Other professional voices heard at the broad-based meetings were those of E. Digby Baltzell, professor of sociology at the University of Pennsylvania; Michael P. Conzen, assistant professor of geography at Boston University; and Robert Marler, director of the American Studies Program at Temple University.
From the standpoint of Ursinus, the impending development of the region would have both a negative and a positive effect in the years following the 1970-1976 period.
Threats to the security of students and college property would lead to a growing security staff and formal procedures unheard of in the bucolic past, when the eyes and ears of the campus community sufficed to maintain a safe place. Traffic in the area, especially on Main Street, would increase. Flashing caution signs and students standing in the middle of the street, waiting to leap frog the second lane of traffic to get onto the main campus from the residential village, would become commonplaces. Relations between the college staff and the growing police force in Collegeville would become more regularized, in need of constant tending to keep good will between town and gown.
On the positive side, the emergence of the Perkiomen Valley as a growth area would allow Ursinus to shed its image as a "country college." It would be able to capitalize on its easy access to the historical and cultural resources of Philadelphia. With the building nearby of shopping malls, the Route 422 bypass, and sprawling corporate campuses, the college would gain a familiar look for students and their parents from the mid-Atlantic megalopolis. Ursinus leaders would take active roles in the life of the region.

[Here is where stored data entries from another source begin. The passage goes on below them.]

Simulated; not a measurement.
{"series": "Co adatoms on Cu(100), with a solute in a quarter of its top layer", "what_changes": "the solute", "about": "These values are gathered from the members' own records, and the series may have further members that aren't given here. A pair of members is compared in the methods that have both. The methods disagree on it if two put it in opposite orders, each by more than any stated margin, and it's otherwise too close to tell if one is within that margin. Signs are counted likewise. A percentage is null where the mean size is within the margin. Agreement between methods doesn't show that they're right.", "quantities": [{"quantity": "barrier for hopping, in the easiest direction, in eV", "methods_and_checks": [{"for": ["none"], "about": "Plane-wave PAW in the DFT code. Sites and paths were searched on a learned potential that was corrected to each member's first method, and were converged in every semilocal one, while any hybrid's values are single points. A barrier for hopping is the highest saddle on the lowest route that was found from the adatom's lowest site to a copy of it, less that site's energy. On flat faces, mostly of metals, r²SCAN+rVV10's barriers have a median error of 28% against 84 measurements, which misses our mark of 20%."}, {"for": ["Al", "Si", "Mn", "Ni", "In", "Sn"], "about": "Plane-wave PAW in the DFT code. Sites and paths were searched on a learned potential that was corrected to each member's first method, and were converged in every semilocal one, while any hybrid's values are single points. A barrier for hopping is the highest saddle on the lowest route that was found from the adatom's lowest site to a copy of it, less that site's energy. On flat faces, mostly of metals, r²SCAN+rVV10's barriers have a median error of 28% against 84 measurements, which misses our mark of 20%. No strained, capped, alloyed or partly covered metal was among them."}], "members": [{"member": "none", "r²SCAN+rVV10": 0.624, "PBEsol": 0.758, "RPBE": 0.573}, {"member": "Al", "note": "Its own record lists a doubt.", "r²SCAN+rVV10": 0.664, "PBEsol": 0.79, "RPBE": 0.654}, {"member": "Si", "note": "Its own record lists a doubt, and the adatom is only metastable on the surface.", "r²SCAN+rVV10": 0.947, "PBEsol": 1.348, "RPBE": 1.078}, {"member": "Mn", "note": "Its own record lists a doubt.", "PBEsol": 0.84, "r²SCAN+rVV10": 0.701, "RPBE": 0.619}, {"member": "Ni", "r²SCAN+rVV10": 0.828, "PBEsol": 1.032, "RPBE": 0.8}, {"member": "In", "note": "Its own record lists a doubt, and the adatom is only metastable on the surface.", "r²SCAN+rVV10": 0.565, "PBEsol": 0.667, "RPBE": 0.522}, {"member": "Sn", "note": "Its own record lists a doubt, and the adatom is only metastable on the surface.", "r²SCAN+rVV10": 0.56, "PBEsol": 0.645, "RPBE": 0.524}], "agreement": {"margin": 0.02, "all methods": {"on_each_member's_sign": {"agree": 7, "disagree": 0}, "on_each_pair's_order": {"agree": 19, "disagree": 1, "too_close_to_tell": 1}}, "PBEsol against r²SCAN+rVV10": {"on_each_member's_sign": {"agree": 7, "disagree": 0}, "on_each_pair's_order": {"agree": 20, "disagree": 0, "too_close_to_tell": 1}, "mean_difference": 0.17, "mean_absolute_difference_as_percent_of_the_mean_size": 24.4, "mean_absolute_difference_in_changes_between_members_as_percent_of_their_mean_size": 66.0}, "RPBE against r²SCAN+rVV10": {"on_each_member's_sign": {"agree": 7, "disagree": 0}, "on_each_pair's_order": {"agree": 19, "disagree": 1, "too_close_to_tell": 1}, "mean_difference": -0.017, "mean_absolute_difference_as_percent_of_the_mean_size": 7.8, "mean_absolute_difference_in_changes_between_members_as_percent_of_their_mean_size": 41.7}}}, {"quantity": "barrier for exchange with a surface atom, in eV", "methods_and_checks": [{"for": ["none"], "about": "Plane-wave PAW in the DFT code. Sites and paths were searched on a learned potential that was corrected to each member's first method, and were converged in every semilocal one, while any hybrid's values are single points. In an exchange the adatom takes a surface atom's place, and that atom becomes the adatom. On flat faces, mostly of metals, r²SCAN+rVV10's barriers have a median error of 28% against 84 measurements, which misses our mark of 20%."}, {"for": ["Al", "Si", "Mn", "Ni", "In", "Sn"], "about": "Plane-wave PAW in the DFT code. Sites and paths were searched on a learned potential that was corrected to each member's first method, and were converged in every semilocal one, while any hybrid's values are single points. In an exchange the adatom takes a surface atom's place, and that atom becomes the adatom. On flat faces, mostly of metals, r²SCAN+rVV10's barriers have a median error of 28% against 84 measurements, which misses our mark of 20%. No strained, capped, alloyed or partly covered metal was among them."}], "members": [{"member": "none", "r²SCAN+rVV10": 0.934, "PBEsol": 0.824, "RPBE": 0.712}, {"member": "Al", "note": "Its own record lists a doubt.", "r²SCAN+rVV10": 0.961, "PBEsol": 0.793, "RPBE": 0.765}, {"member": "Si", "note": "Its own record lists a doubt, and the adatom is only metastable on the surface.", "r²SCAN+rVV10": 0.31, "PBEsol": 0.12, "RPBE": 0.045}, {"member": "Mn", "note": "Its own record lists a doubt.", "PBEsol": 0.869, "r²SCAN+rVV10": 0.985, "RPBE": 0.725}, {"member": "Ni", "r²SCAN+rVV10": 0.937, "PBEsol": 0.868, "RPBE": 0.744}, {"member": "In", "note": "Its own record lists a doubt, and the adatom is only metastable on the surface.", "r²SCAN+rVV10": 0.339, "PBEsol": 0.21, "RPBE": 0.213}, {"member": "Sn", "note": "Its own record lists a doubt, and the adatom is only metastable on the surface.", "r²SCAN+rVV10": 0.428, "PBEsol": 0.287, "RPBE": 0.303}], "agreement": {"margin": 0.02, "all methods": {"on_each_member's_sign": {"agree": 7, "disagree": 0}, "on_each_pair's_order": {"agree": 15, "disagree": 3, "too_close_to_tell": 3}}, "PBEsol against r²SCAN+rVV10": {"on_each_member's_sign": {"agree": 7, "disagree": 0}, "on_each_pair's_order": {"agree": 17, "disagree": 2, "too_close_to_tell": 2}, "mean_difference": -0.132, "mean_absolute_difference_as_percent_of_the_mean_size": 18.9, "mean_absolute_difference_in_changes_between_members_as_percent_of_their_mean_size": 13.3}, "RPBE against r²SCAN+rVV10": {"on_each_member's_sign": {"agree": 7, "disagree": 0}, "on_each_pair's_order": {"agree": 17, "disagree": 1, "too_close_to_tell": 3}, "mean_difference": -0.198, "mean_absolute_difference_as_percent_of_the_mean_size": 28.3, "mean_absolute_difference_in_changes_between_members_as_percent_of_their_mean_size": 19.0}}}, {"quantity": "adsorption energy, in eV", "methods_and_checks": ["Plane-wave PAW in the DFT code. Sites and paths were searched on a learned potential that was corrected to each member's first method, and were converged in every semilocal one, while any hybrid's values are single points. An adsorption energy is from the clean slab and the free atom, and is negative where the atom binds. Against 26 measured adsorption energies of metal atoms, nearly all on metals, r²SCAN+rVV10's median error is 26% (0.53 eV; always guessing the measured median gives 15%), and it binds too strongly in 21. That misses our mark of 10%."], "members": [{"member": "none", "r²SCAN+rVV10": -3.412, "PBEsol": -3.704, "RPBE": -2.613}, {"member": "Al", "note": "Its own record lists a doubt.", "r²SCAN+rVV10": -3.492, "PBEsol": -3.874, "RPBE": -2.829}, {"member": "Si", "note": "Its own record lists a doubt, and the adatom is only metastable on the surface.", "r²SCAN+rVV10": -3.476, "PBEsol": -4.047, "RPBE": -2.919}, {"member": "Mn", "note": "Its own record lists a doubt.", "PBEsol": -4.067, "r²SCAN+rVV10": -3.431, "RPBE": -2.839}, {"member": "Ni", "r²SCAN+rVV10": -3.648, "PBEsol": -3.998, "RPBE": -2.869}, {"member": "In", "note": "Its own record lists a doubt, and the adatom is only metastable on the surface.", "r²SCAN+rVV10": -3.233, "PBEsol": -3.542, "RPBE": -2.504}, {"member": "Sn", "note": "Its own record lists a doubt, and the adatom is only metastable on the surface.", "r²SCAN+rVV10": -3.158, "PBEsol": -3.49, "RPBE": -2.416}], "agreement": {"margin": 0.02, "all methods": {"on_each_member's_sign": {"agree": 7, "disagree": 0}, "on_each_pair's_order": {"agree": 15, "disagree": 3, "too_close_to_tell": 3}}, "PBEsol against r²SCAN+rVV10": {"on_each_member's_sign": {"agree": 7, "disagree": 0}, "on_each_pair's_order": {"agree": 15, "disagree": 3, "too_close_to_tell": 3}, "mean_difference": -0.41, "mean_absolute_difference_as_percent_of_the_mean_size": 12.0, "mean_absolute_difference_in_changes_between_members_as_percent_of_their_mean_size": 78.3}, "RPBE against r²SCAN+rVV10": {"on_each_member's_sign": {"agree": 7, "disagree": 0}, "on_each_pair's_order": {"agree": 17, "disagree": 1, "too_close_to_tell": 3}, "mean_difference": 0.694, "mean_absolute_difference_as_percent_of_the_mean_size": 20.4, "mean_absolute_difference_in_changes_between_members_as_percent_of_their_mean_size": 57.5}}}]}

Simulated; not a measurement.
{"formula": "ZnSnP2O7", "space_group": "P-1", "property": "refractive index and optical absorption", "method": {"name": "r²SCAN by independent particles, moved to HSE06's gap, without excitons, local fields, phonons or spin–orbit coupling", "program": "dft", "known_error": "In our tests on 54 crystals with direct gaps over 1.2 eV, it missed the refractive index measured below the gap by 3% on average, while Abbe numbers were about a quarter too high, and absorption near the edge was often only half the measured."}, "notes": ["Local fields, which are strong in a molecule or a molecular ion, would lower the index most along its bonds, and can halve the birefringence.", "Coordinates of k are in the reciprocal axes of the conventional cell.", "The remaining notes are on the crystal's structure and ground state.", "The gap in r²SCAN is typically 20 to 30% too narrow, by our tests."], "caution": "The crystal's structure or ground state is in some doubt; see the notes after the results.", "structure": {"cell": {"a": 6.36, "b": 7.093, "c": 7.469, "alpha": 86.88, "beta": 73.12, "gamma": 77.52}, "sites": [["Zn", "2i", 0.0649, 0.2923, 0.4325], ["Sn", "2i", 0.2096, 0.82, 0.9048], ["P", "2i", 0.2242, 0.3762, 0.7829], ["P", "2i", 0.3332, 0.8852, 0.3193], ["O", "2i", 0.0906, 0.2965, 0.9604], ["O", "2i", 0.0845, 0.4422, 0.6424], ["O", "2i", 0.1859, 0.8332, 0.5058], ["O", "2i", 0.3036, 0.7869, 0.1558], ["O", "2i", 0.317, 0.1031, 0.2965], ["O", "2i", 0.3423, 0.5307, 0.8125], ["O", "2i", 0.4123, 0.1993, 0.6741]], "relaxed_in": "r²SCAN", "starting_structure": "a calculated one from the Alexandria database"}, "values": {"refractive_index_at_long_wavelengths": 1.74, "electronic_permittivity": 3.03, "refractive_index_at_589_nm": 1.78, "refractive_index_at_589_nm_by_polarisation": {"at 43° from c": 1.72, "at 24° from a": 1.76, "at 55° from b": 1.84}, "birefringence_at_long_wavelengths": 0.094, "birefringence_at_589_nm": 0.118, "abbe_number": 29, "onset_of_direct_absorption_at_1_per_μm_eV": 4.56, "onset_above_band_gap_eV": 0.09, "onset_of_direct_absorption_at_10_per_μm_eV": 4.69, "direct_absorption_at_589_nm_per_μm": 0, "efficiency_of_an_ideal_solar_cell_0.5_μm_thick_by_direct_absorption_percent": 0.0}, "ground_state": {"method": "r²SCAN", "program": "dft", "energy_above_hull_meV_per_atom": 52, "magnetic_order": "none"}, "notes_on_the_results": {"notes": ["Every transition is moved up by 0.71 eV, which makes the least direct gap 4.56 eV, as in HSE06. The band gap in HSE06 is 4.47 eV, and without phonons nothing is absorbed between the two.", "The transition across r²SCAN's least direct gap, at a point near k = (0.31, 0.1, 0.4), is weak: its Kane energy 2|p|²/m is 0.92 eV, as a mean over polarisations. The first transition at that point whose mean Kane energy is 1 eV or more lies 1.47 eV higher.", "Some polarisation reaches 1 per μm at 4.56 eV, and at 5.28 eV all of them do, a spread of 0.71 eV. The first polarisation lies at 50° from a and the last at 47° from b, 80° apart.", "Up to 12 eV, the mean ε₂, smoothed by 0.1 eV, has peaks of 2.6 at 5.0 eV and 2.6 at 7.7 eV.", "The onsets share the error of HSE06's gap. In our tests on crystals other than halides to which it gave 4 to 6 eV, HSE06 missed 14 measured band gaps by 0.4 eV on average, nearly always too narrow, and 28 edges of absorption by as much, either way.", "The remaining notes are on the crystal's structure and ground state.", "Another structure of this formula, one from the Materials Project in space group P2_1/c, lies 20 meV per atom below the crystal."]}, "run_times": {"this_property": ["HSE06 single point with band energies (22 atoms, 18 k-points, bands at 8 k-points): 24 s on 16 vCPUs (AMD EPYC).", "r²SCAN single point with independent-particle optics (22 atoms, 60 k-points, 145 bands, k·p interpolation between the k-points): 27 s on 16 vCPUs (AMD EPYC).", "r²SCAN single point with independent-particle optics (22 atoms, 60 k-points, 1 k-point for the optics, 39 empty bands): 21 s on 16 vCPUs (AMD EPYC).", "Together these used 19 vCPU-minutes."]}}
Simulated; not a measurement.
{"title": "A matched pair for the selective deposition of Mo: Mo(MeCp)(CO)₂(NO), with no inhibitor, on TiN(100) and on Al₂O₃", "precursor": "Mo(MeCp)(CO)₂(NO) [dicarbonyl(methylcyclopentadienyl)(nitrosyl)molybdenum]", "co-reactant": "H₂ [hydrogen]", "series": ["Selective deposition: each precursor, with no inhibitor, on two surfaces. The first is bare TiN(100), and the second is amorphous Al₂O₃ with 7.2 OH per nm²"], "method": "Plane-wave PAW DFT, on periodic slabs. Learned potentials quenched any glass and proposed the poses and paths, and r²SCAN+rVV10 refined the lowest, so it gives the structures, bond lengths and charges. The other functionals' energies are single points on those structures, with hybrids only where the slab has a gap. A lower pose or path may exist, and only a few sorts of first reaction were searched.", "known_errors": "Such calculations failed our test of whether they predict a measured selectivity. A kinetic rule, which we fixed beforehand, turned their energies into a call of growth on one surface, on the other, or with no selectivity. It was right for 22 of 50 published cases (44%), where always saying “no selectivity” is right for 25. Of the 25 selective cases it got 6 and had 3 backwards, and it called 9 of the other 25 selective. Where all the functionals agreed it was right for 19 of 38. On 24 further cases it got 11, as does that same guess. This tests the slabs, the energies and that rule together, and says nothing of any one energy's accuracy. The simpler comparisons of rates that are given here weren't tested themselves, and neither they nor the methods' agreement should be read as a forecast of whether or where a film grows. Each surface is one small, ideal patch, which is taken to stay as it is. A rate is that of the most reactive site that was found, however scarce, so a face with few such sites can seem as reactive as one with many. Steps, grain boundaries, dirt, later reactions, the precursor's decomposition in the gas and the growth of nuclei are left out, so a ratio of first steps' rates isn't a film's selectivity. This method's transition states missed our check against measurements: r²SCAN+rVV10 put 18 of 19, mostly of small molecules on silicon and metals, lower against the gas than 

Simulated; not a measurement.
{"formula": "La2Ni4BiSb3", "space_group": "P-4m2", "property": "plasma frequency and Fermi velocity", "method": {"name": "r²SCAN", "program": "The DFT code and BoltzTraP2 26.3.1", "known_error": "In our tests on 28 metals, its plasma frequencies missed the measured ones by 13% in the median and were mostly too high, most of all in the magnets Fe and FeSn, at 1.7 and 2.6 times the measured."}, "notes": ["BoltzTraP2 interpolated the bands from 1617 irreducible k-points. The sums over the Fermi surface are at 300 K, without spin–orbit coupling. The plasma frequency is Drude's, unscreened. All electrons are taken to have one mean free path λ, which isn't calculated. Correlations that make electrons heavier are left out."], "values": {"plasma_frequency_eV": 3.46, "rms_fermi_velocity_1e5_m_per_s": 4.78, "resistivity_times_mean_free_path_1e-16_ohm_m2": 20.9, "lowest_plasma_frequency_eV": 2.87, "highest_plasma_frequency_eV": 3.72, "resistivity_times_mean_free_path_along_best_axis_1e-16_ohm_m2": 17.7, "resistivity_times_mean_free_path_along_worst_axis_1e-16_ohm_m2": 32.4}, "structure": {"cell": {"a": 4.535, "c": 10.071}, "sites": [["La", "2g", 0, 0.5, 0.2325], ["Ni", "1a", 0, 0, 0], ["Ni", "1b", 0.5, 0.5, 0], ["Ni", "2g", 0, 0.5, 0.6269], ["Bi", "1c", 0.5, 0.5, 0.5], ["Sb", "1d", 0, 0, 0.5], ["Sb", "2g", 0, 0.5, 0.8764]], "relaxed_in": "r²SCAN", "starting_structure": "a calculated one from the Alexandria database"}, "ground_state": {"method": "r²SCAN", "program": "dft", "energy_above_hull_meV_per_atom": 21, "magnetic_order": "none"}, "notes_on_the_results": {"notes": ["The plasma frequency is 3.72 eV in the ab plane and 2.87 along c, with a root mean square of 3.46. On their own k-mesh, these sums have 0.41 states per eV and atom at the Fermi level.", "The resistivity times λ is 17.7 × 10⁻¹⁶ Ω m² in the ab plane and 32.4 along c, with a harmonic mean of 20.9."]}, "run_times": {"this_property": ["r²SCAN single point with band energies (10 atoms, 216 k-points, bands at 50 k-points): 24 s on 4 vCPUs (AMD EPYC).", "r²SCAN single point with band energies, 9 runs (10 atoms, 216 k-points): from 16 s (bands at 105 k-points) to 47 s (bands at 808 k-points) on 16 vCPUs (AMD EPYC), summing to 5.4 min.", "BoltzTraP2, band interpolation and Boltzmann transport, 5 runs (10 atoms, 7 bands): from 3 s (50 irreducible k-points) to 17 s (1,617 irreducible k-points) on 4 vCPUs (Intel Xeon), summing to 32 s.", "Together these used 90 vCPU-minutes."]}}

The awesome twin cooling towers of the Limerick nuclear generating station of PECO would hover on the horizon as visitors to campus coming from King of Prussia approached the exit lane to Route 29 marked "Collegeville-Phoenixville." These totemic towers would give pause to some. At the same time, they would come to symbolize the important role of the Perkiomen Valley in the development of Pennsylvania and the whole mid-Atlantic region.
Whatever the effect of regional development on the college, its officials would remain actively involved in the process.